The owner of photo messaging app Snapchat lost more than a quarter of its market value in premarket trading after it posted its slowest quarterly revenue growth in five years as advertisers cut spending due to inflation and geopolitical woes.
Other companies that rely heavily on ad revenue including Alphabet Inc, Twitter Inc, Meta Platforms Inc and Pinterest Inc fell between 1.9% and 8%.
“It’s not uncommon for companies to cut back on advertising spending during concerns of an economic slowdown,” said Robert Pavlik, senior portfolio manager at Dakota Wealth in Fairfield, Connecticut.
“Right now you don’t want to be in a Snap or a Meta, and it’s probably going to transfer over to Alphabet.”
The slide in mega-cap growth stocks also comes as the benchmark 10-year U.S. Treasury yield hit 15-year highs on expectations of aggressive rate hikes by the U.S. Federal Reserve.
Markets are widely expecting a fourth 75-basis-point hike at the central bank’s November meeting.
Shares of Microsoft Corp, Apple Inc, Amazon.com Inc and Tesla Inc were all down about 1% each.
“What you’re really seeing is a market that’s paying a little bit more attention to the yield on Treasuries and that’s giving investors a little bit more of a concern,” Pavlik said.
At 8:10 a.m.

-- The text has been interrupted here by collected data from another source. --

Computed values

## LaZn5 [P6/mmm], r2SCAN structure
LAK + Boltzmann transport with a constant mean free path results
remark: the same calculation in r2SCAN missed its lab check
Hall carrier density at 295 K from the absolute value of the average Hall coefficient: 1.87 ×10²² cm⁻³
Hall mobility per nanometre of carrier mean free path (T = 295 K): 1.88 cm2/V·s

## layered hexagonal Ga0.75Sc0.25N doped with 50 cat% Al, held flat, stress-free, one quasi-random Al24Sc12Ga12N48 cell
HSE06 on r2SCAN+rVV10 geometries results
remark: not checked against measurements
ΔE_VBM with respect to the wurtzite phase (aligned at anion sites): 1.16 eV
CBO with respect to the wurtzite phase (anion-aligned, positive if higher than in wurtzite): -0.15 eV

## bare Ru(0001), RuO4 adsorbed on a full inhibitor layer of hexafluoroacetylacetone (enol) (bound by Hhfac → C5HO2F6* + ½ H2; 2.5 per nm²), 1.57 nm² cell, gas at 10 Pa
transition-state theory on rev-vdW-DF2//r2SCAN+rVV10 results
remark: not checked against measurements; it binds more strongly between the inhibitors; with estimated vibrations
common logarithm of the fraction of sites occupied by the intact molecule at equilibrium at 250 °C, disregarding reactions: -10.0

## WO((CH3)3CN)* → W((CH3)3CN)* + O* on W(110)
RPBE//rev-vdW-DF2 results
remark: the saddle has no imaginary mode on a rigid slab; the barrier may be too low, as DFT didn't follow the whole path
activation energy from the adsorbed reactant: 1.44 eV

## Al [Fm-3m], cleavage on the (110) plane, cut between atomic planes 1.41 Å apart
r2SCAN+rVV10 on r2SCAN geometries results
remark: not checked against measurements
relaxed work of separation W_sep in the 1×1 surface cell (both surfaces combined): 2.61 J/m2
unrelaxed work of separation (both surfaces combined): 2.64 J/m2
maximum traction under rigid separation (estimated at the r2SCAN peak-traction opening): 14.4 GPa

## hydroxylated monoclinic HfO2(-111), with 2.3 terminal OH and 2.3 bridging OH per nm², Cl atom (in C3H7Cl2Si; bonded to Si; accepting an H bond from O) of reacted Si(nPr)Cl3 (split into C3H7Cl2Si (on Hf and O) and Cl (on Hf)), coverage 0.76 per nm²
HSE06 ΔSCF on r2SCAN+rVV10 geometries results
remark: its lab check passed, but had no case like this; other products may be lower
Cl 2p3/2 binding energy (referenced to the vacuum level of the adsorbate-free surface, calibrated to one measured line): 205.11 eV

## Al2O3 with an amorphous structure, reaction Al-O + H2O → Al-OH + H-O of one molecule with one Al-O bond, at one 1.83 Å bond picked for a low transition state and for a low product, with the attacked Al bonded to 5 O, and the leaving O to 3 Al at angles of 118° and 148° to the bond
transition-state theory on r2SCAN+rVV10 results
remark: not checked against measurements; a learned potential made the glass; other bonds change too; the search is unsure in glasses with a metal; no tunnelling or back reaction
log₁₀ of the elementary-step rate constant in s⁻¹ once the molecule has reached the bond, at 400 °C: 12.3
log₁₀ of the elementary-step rate constant in s⁻¹ once the molecule has reached the bond, at 900 °C: 12.7

## lanthanum monobismuthide [Fm-3m], r2SCAN structure
DFT-PBEsol results
remark: without dispersion, so weakly bound layers or chains may lie too far apart
ρ₀λ product (constant mean free path approximation): 115 ×10⁻¹⁶ Ω m²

ET, Dow e-minis were down 180 points, or 0.59%, S&P 500 e-minis were down 24.5 points, or 0.67%, and Nasdaq 100 e-minis were down 114.5 points, or 1.03%.
In the previous session, U.S. stocks ended lower after comments from Philadelphia Fed President Patrick Harker added to jitters over the central bank’s rate-hiking spree and its impact on the economy.
Third-quarter reporting season so far has been better-than-feared, prompting analysts to nudge up their earnings expectations for S&P 500 companies to a 3.1% increase from 2.8% earlier in the week, according to Refinitiv data.